• Document extract:
·····

Re: [PATCH 01/10] mm/slab: Decouple ARCH_KMALLOC_MINALIGN from ARCH_DMA_MINALIGN

Hyeonggon Yoo <42.hyeyoo@xxxxxxxxx> · Wed, 6 Apr 2022 21:09:14 +0900

On Wed, Apr 06, 2022 at 09:29:19AM +0200, Arnd Bergmann wrote:
> On Wed, Apr 6, 2022 at 1:59 AM Hyeonggon Yoo <42.hyeyoo@xxxxxxxxx> wrote:
> >
> > On Tue, Apr 05, 2022 at 02:57:49PM +0100, Catalin Marinas wrote:
> > > In preparation for supporting a dynamic kmalloc() minimum alignment,
> > > allow architectures to define ARCH_KMALLOC_MINALIGN independently of
> > > ARCH_DMA_MINALIGN. In addition, always define ARCH_DMA_MINALIGN even if
> > > an architecture does not override it.
> > >
> >
> > [ +Cc slab maintainer/reviewers ]
> >
> > I get why you want to set minimum alignment of kmalloc() dynamically.
> > That's because cache line size can be different and we cannot statically
> > know that, right?

·····

• What needs to be done: List everyone who is named in the email thread above about kmalloc() alignment, giving each name once.

• Data below:
·····

3.35 Å along about ⟨20-1⟩, from Si's site to Si's site"], "saddle, eV": {"r²SCAN": 3.78, "PBEsol": 3.89, "RPBE": 3.49}}], "directions": {"along a": {"the hops in one period of r²SCAN's route, each in some orientation and sense": [9, 8, 2, 4, 3, 9, 8, 2, 4, 3], "limiting hop": {"r²SCAN": 9, "PBEsol": 9, "RPBE": 9}, "migration barrier, eV": {"r²SCAN": 3.78, "PBEsol": 3.89, "RPBE": 3.49, "spread": "0.41 eV, or 11% of their mean size"}, "form 1 isn't on this route, whose barrier from its own lowest form is, in eV": {"r²SCAN": 3.49, "PBEsol": 3.64, "RPBE": 3.23}, "that saddle over the plain Ru antisite with a vacancy, eV": {"r²SCAN": 3.17, "PBEsol": 3.31, "RPBE": 2.95}, "activation energy, with its formation, eV": {"r²SCAN": 6.92, "PBEsol": 7.17, "RPBE": 6.45, "spread": "0.72 eV, or 11% of their mean size"}, "r²SCAN migration volume": 6.9, "rates": {"r²SCAN unstable mode, i THz": 5.4, "r²SCAN Vineyard prefactor from form 1, in the fixed cell, THz": 150.0, "prefactor with thermal expansion, as used, THz": 5300.0, "log10 of the passages over one such saddle each way, per second, over the number of defects in the lowest form": {"100 °C": {"r²SCAN": -35.3, "PBEsol": -36.8, "RPBE": -31.4, "spread": 5.4}, "300 °C": {"r²SCAN": -17.5, "PBEsol": -18.5, "RPBE": -14.9, "spread": 3.6}, "400 °C": {"r²SCAN": -12.6, "PBEsol": -13.4, "RPBE": -10.4, "spread": 3.0}}}, "log10 of the defect's own diffusion coefficient at 300 °C, in cm²/s": {"r²SCAN": -32.8, "PBEsol": -33.7, "RPBE": -30.2}, "limiting saddle, in r²SCAN": {"moving atoms": [{"element": "Si", "off the straight line": 0.33, "neighbours": {"Ru": "1 at 2.19, 1 at 2.21, 1 at 2.24, 1 at 2.35"}, "Bader charge": 1.37, "Bader volume": 9.7}], "structure": {"elements, in order": "Si30Ru65", "positions": [[-4.2244, -0.9893, 11.8387], [-3.6862, -3.0155, 8.0865], [-1.5897, -0.9964, 14.0242], [-4.1886, 2.995, 11.8278], [-3.6623, 0.9923, 8.1504], [-1.5434, -5.0475, 6.6326], [-1.0671, 0.945, 2.9297], [-4.254, -5.0433, 11.8248], [-3.7193, 0.9956, 15.4962], [-1.6176, 3.0163, 6.6426], [-1.3624, 5.1248, 10.3589], [-4.278, -0.9968, 4.4076], [-3.6675, 4.9852, 8.0925], [-1.5641, -1.1712, 6.5139], [-6.356, 4.997, 10.3817], [-9.5599, -1.0331, 19.163], [-8.9534, -2.9921, 15.5387], [-6.7867, -1.0186, 6.66], [-6.3036, 1.0072, 10.3435], [-9.4645, 3.0044, 11.8975], [-8.9655, 0.9889, 8.1401], [-6.8765, 2.9817, 14.0944], [-6.2978, 0.9973, 17.7121], [-9.3635, -5.0201, 11.9391], [-10.3974, 1.3572, 16.7215], [-6.822, -5.0063, 14.0848], [-6.1769, -2.9891, 10.4066], [-9.4338, -0.977, 11.8003], [-8.9303, 5.025, 15.5082], [-6.8839, -0.9876, 14.1045], [-5.1385, -0.989, 9.5126], [-0.1087, 4.95, 5.3147], [-2.4627, -1.1416, 9.0285], [-2.7219, -2.9668, 13.1957], [-3.587, -3.0162, 10.631], [-1.7, -0.852, 11.4917], [-0.839, -3.0234, 7.7922], [-4.4109, -1.0027, 14.2991], [-5.1627, 2.9819, 9.5202], [-0.1184, 1.0011, 12.6535], [-2.4911, 2.9731, 8.9808], [-2.7248, 1.0139, 13.2303], [-3.4285, 0.978, 10.6113], [-1.7304, 2.896, 11.492], [-1.1438, 0.817, 7.6371], [-4.3842, 2.9955, 14.3251], [-5.173, -5.0039, 9.5043], [-0.1131, 1.0116, 5.2249], [-2.474, -4.9044, 8.9974], [-2.8125, 1.0358, 5.7361], [-3.5317, -6.9971, 10.5239], [-1.7823, 2.9538, 4.1497], [-0.8698, -7.0344, 7.857], [-4.3659, 3.0059, 6.9178], [-5.2176, -0.9973, 16.9049], [-0.0558, -2.9806, 5.1295], [-2.5615, 6.993, 8.9257], [-2.7127, -3.132, 5.7422], [-3.6661, 5.0099, 10.567], [-1.8491, -0.9565, 4.168], [-0.8835, 5.0256, 7.8345], [-4.3149, -1.0175, 6.9152], [-10.3899, -0.9879, 16.8222], [-5.3655, 4.994, 12.6864], [-7.8326, -0.978, 16.3474], [-8.0, 4.9583, 13.2403], [-8.8126, -3.0247, 18.0074], [-7.0691, 6.9815, 11.5968], [-6.1383, -3.0081, 15.3103], [-9.6427, 6.9974, 14.2841], [-10.405, -5.1078, 16.9183], [-5.3253, 1.0338, 12.6422], [-7.7995, 2.9803, 8.9688], [-8.0221, 0.9993, 13.2139], [-8.7388, 1.0048, 10.6271], [-7.0127, 3.0043, 11.5801], [-6.0955, 0.9876, 7.8762], [-9.6899, 2.8596, 14.4854], [-10.3338, 3.5334, 17.1107], [-5.3751, 0.9639, 5.2509], [-7.828, 2.9742, 16.3682], [-7.9799, -7.0097, 13.2738], [-8.6773, 1.006, 18.1127], [-6.9448, -5.0096, 11.6028], [-6.1451, 1.0028, 15.2516], [-9.6292, -4.9895, 14.308], [-10.4311, -1.0537, 9.5276], [-5.3289, -3.011, 12.7039], [-7.7861, -0.9832, 8.9675], [-7.9678, -2.997, 13.2304], [-8.5339, -2.9549, 10.6394], [-6.9387, -0.969, 11.6031], [-6.1563, -3.0049, 7.9023], [-9.5812, -0.9075, 14.2921], [-1.1198, -3.0085, 10.2703]]}}}, "along b": {"the hops in one period of r²SCAN's route, each in some orientation and sense": [7, 6, 5, 7, 1, 1, 7, 6, 5, 7, 1, 1], "limiting hop": {"r²SCAN": 7, "PBEsol": 7, "RPBE": 7}, "migration barrier, eV": {"r²SCAN": 3.69, "PBEsol": 3.75, "RPBE": 3.42,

·····

• Exercise response: Hyeonggon Yoo, Arnd Bergmann and Catalin Marinas.